The fortress served as one of the primary residences of Isabella I of Castile and Ferdinand II of Aragon.
It is a building of military character whose construction was ordered by the King Alfonso XI of Castile in the year 1328, on previous constructions (the Islamic-era Umayyad Alcázar, also the previous residence of the Roman Governor and the Customs). The architectural ensemble has a sober character in its exterior and splendid in its interior, with the magnificent gardens and courtyards that maintain a Mudéjar inspiration.

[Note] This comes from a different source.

DFT results

We ran MS-PBEl on iron-site zinc in Ta4FeP in P4/mcc, #124 (1 in 4) and found that its N(E) within ~0.4 eV of EF is 0.771 states/eV per atom. When Ca3Ni4Si4N3 in I4/mmm is calculated with PBEsol+DMFT, the largest long-lived d-shell local moment in the paramagnetic state is 0.040 μB and the max. instantaneous d moment is 0.971 μB. When vanadium-site tantalum (site 1 of 3) in TiV3O8 in P1, #1 (1 in 9) is calculated with DFT (LDA) (remark: doubtful: it includes the strain energy of another functional's geometry), the ΔE_sub is -1.52 eV. We ran r2SCAN+rVV10 on a neutral vacancy on the oxygen sublattice (site 1 of 2) in SrW2O6 in C2/m, #12 (27-atom cell, from the pure elements) (remark: doubtful: it includes the strain energy of another functional's geometry) and found that its formation energy is 5.69 eV. When oxygen-site bromine (next to 1 Sn and 2 Ti) in Sn2TiO4 in P42/mbc, #135 (1 in 16) is calculated with DFT-HSE06, the computed widest gap in the density of states around EF is 1.512 eV, the computed E_LUMO − E_HOMO is 1.512 eV, the total spin magnetic moment of the cell is 1 μB and the maximum site-projected spin moment is 0.360 μB. In experiments on Sn2TiO4 (P42/mbc), the optical gap is 1.5 eV (roughly, the onset of the photovoltage, at an unstated temperature, by surface photovoltage spectroscopy, on a powder). We ran DFT-HSE06 on tin-site gallium in NiAuSnSb in P3m1, #156 (1 in 9) and found that its ΔE_sub is -0.10 eV. When copper-site cadmium in rhombohedral LaCuO3 (12.5% Cd) is calculated with DFT-HSE06 (remark: doubtful: this method may have relaxed the cell to another structure than the given one), the N(E) within ~0.4 eV of EF is 0.112 states/eV per atom. When platinum-site antimony in a sheet of MnPt3O8 (1 in 9) is calculated with PBEsol+DMFT, the largest long-lived d-shell local moment in the paramagnetic state is 3.493 μB and the max. instantaneous d moment is 3.630 μB. We ran r2SCAN+D3(BJ) on Ca substituting for Ga (site 1 of 2) in gamma-GaSe in R3m (1 in 14) and found that its unit-cell edge length a is 3.795 Å, its length of lattice vector c is 24.31 Å, its avg. dopant–NN distance (4 neighbors) is 2.851 Å and its ΔV/V (per-atom volumes) is 3.011 %. When a (100)-cut slab of InAl2P2As (about 8 Å thick (on the ordered crystal's own axes), with Sb for the outermost As) is calculated with sX-LDA, the ionization potential (IP) is 5.25 eV. We ran r2SCAN+SOC on Hf substituting for Sr in SrRuRhP2 in I-4m2 (1 in 5) (remark: doubtful: it includes the strain energy of another functional's geometry) and found that its ΔE_sub is 3.73 eV. When the (100) surface plane of ordered In0.4Al0.6N in C2, #5 (10.9 Å film) is calculated with PET-OMat-S (machine-learned potential), the surface energy γ is 2.43 J/m2. When the (110) surface plane of elemental silicon in Ia-3, #206 (9.3 Å film, hydrogen-capped) is calculated with DFT (LDA), the ionization potential (IP) is 4.61 eV. We ran DFT-HSE06 on the (100) surface plane of PtZn3 in I4/mmm, #139 (9.3 Å film) (remark: doubtful) and found that its E_vac − EF is 4.40 eV. We ran DFT-r2SCAN on a neutral vacancy on the antimony sublattice in ordered InAs0.6Sb0.4 in C2/m, #12 (30-atom cell) and found that its N(E) within ~0.4 eV of EF is 0.405 states/eV per atom. When a neutral vacancy on the selenium sublattice (site 7 of 7) in ordered TaWS0.5Se3.5 in Pm, #6 (24-atom cell, from the pure elements) is calculated with r2SCAN+rVV10+SOC (remark: doubtful: it includes the strain energy of another functional's geometry), the formation energy is 3.44 eV. We ran DFT (LDA) on the (111) surface of NbRh3 in Pm-3m (8.9 Å film) (remark: doubtful: it includes the strain energy of another functional's geometry) and found that its surface energy γ is 2.79 J/m2. We ran DFT-HSE06 on Sr2SnO2S2 in C2/m, #12 and found that its computed widest gap in the density of states around EF is 3.494 eV and its computed E_LUMO − E_HOMO is 3.494 eV. We ran HISS on molybdenum-site tantalum in TiNbMo in P3m1, #156 (1 in 9) and found that its N(E) within ~0.4 eV of EF is 0.777 states/eV per atom. We ran DFT (LDA) on tin-site bismuth in Cd2HfSnO6 in R3, #146 (1 in 4) (remark: doubtful: it includes the strain energy of another functional's geometry) and found that its ΔE_sub is 2.87 eV. When Au2GaSb in I-42d, #122 is calculated with DFT-HSE06, the computed electronic band gap is 0.00 eV. When the (10-10) surface plane of Ti2TaZn6 in P6/mmm, #191 (18.9 Å film) is calculated with HSEsol, the E_vac − EF is 4.66 eV. When the (11-20) surface plane of nickel(III) fluoride in R-3, #148 (12.0 Å film) is calculated with DFT-HSE06, the conduction band minimum below the vacuum level is 8.97 eV. When the (11-20) surface plane of Na4BaAs2 in R-3m, #166 (12.5 Å film) is calculated with DFT-HSE06, the computed electronic band gap is 0.92 eV.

The Alcázar has been declared a Cultural Interest Heritage since 1931. It forms part of the Historic Center of Córdoba that was declared a World Heritage Site by UNESCO in 1994.
History
In early medieval times, the site was occupied by a Visigothic fortress. When the Visigoths fell to the Umayyad conquest of Hispania and the beginning of Al-Andalus, the governors appointed by the Umayyad Caliphate in Damascus established themselves in the same area. The Umayyads fell to the Abbasid Caliphate and the surviving member of the Umayyad Dynasty, Abd ar-Rahman I, fled to Córdoba and established the Umayyad Emirate. Abd ar-Rahman I and his successors, who eventually created the independent Caliphate of Córdoba, were responsible for the construction of the Alcázar which became the official residence and seat of power of Al-Andalus. The city subsequently flourished as a key political and cultural center, and the Alcázar was expanded into a very large and widely used area with baths, gardens, and the largest library in the West. Watermills on the nearby Guadalquivir powered water lifting to irrigate the extensive gardens. The palace complex was also equipped with a bathhouse (hammam), known today as the Caliphal Baths (Baños Califales), which dates from the reign of al-Hakam II and was later expanded under the Almohads (12th to early 13th century). In the 10th century the official seat of government was moved to the site of Madinat al-Zahara outside the city, but this site was in turn ruined during the collapse of the caliphate in the early 11th century, causing the local seat of government to return to the Alcázar.
In 1236, Christian forces took Córdoba during the Reconquista. In 1328, Alfonso XI of Castile began building the present day structure on part of the site for the old fortress. Other parts of the Moorish Alcázar had been given as spoils to the bishop, nobles, and the Order of Calatrava. Alfonso's structure retained only part of the Moorish ruins but the structure appears Islamic due to Alfonso's use of the Mudéjar style.
The Alcázar was involved in the civil war where Henry IV of Castile faced a rebellion that backed his teenage half-brother Alfonso. During the war, the Alcázar's defenses were upgraded to deal with the advent of gunpowder. At the same time, the Alcázar's main tower, now known as the "Tower of the Inquisition" was constructed.
Henry's successor, Isabella and her husband, Ferdinand, used the Alcázar for one of the first permanent tribunals of the Spanish Inquisition and as a headquarters for their campaign against the Nasrid dynasty in Granada, the last remaining Moorish kingdom in the Iberian Peninsula. The Inquisition began using the Alcázar as one of its headquarters in 1482, converting much of it, including the Arab baths, into torture and interrogation chambers. The Inquisition maintained a tribunal here for three centuries. Boabdil was held prisoner here in 1483 until he promised to make Granada a tributary state.In 1486 or 1487, Christopher Columbus had his first audience here with the Catholic Monarchs (Isabella and Ferdinand) in order solicit support for his expedition to find a western sea route to Asia. The monarchs retained his service by placing him on their payroll, but did not endorse his expedition until after the conquest of Granada in 1492.
The Alcázar served as a garrison for Napoleon Bonaparte's troops in 1810. In 1821, the Alcázar became a prison. Finally, the Spanish government made the Alcázar a tourist attraction and national monument in the 1950s. The Alcázar's grand gardens, in their current form, also date from the mid-20th century.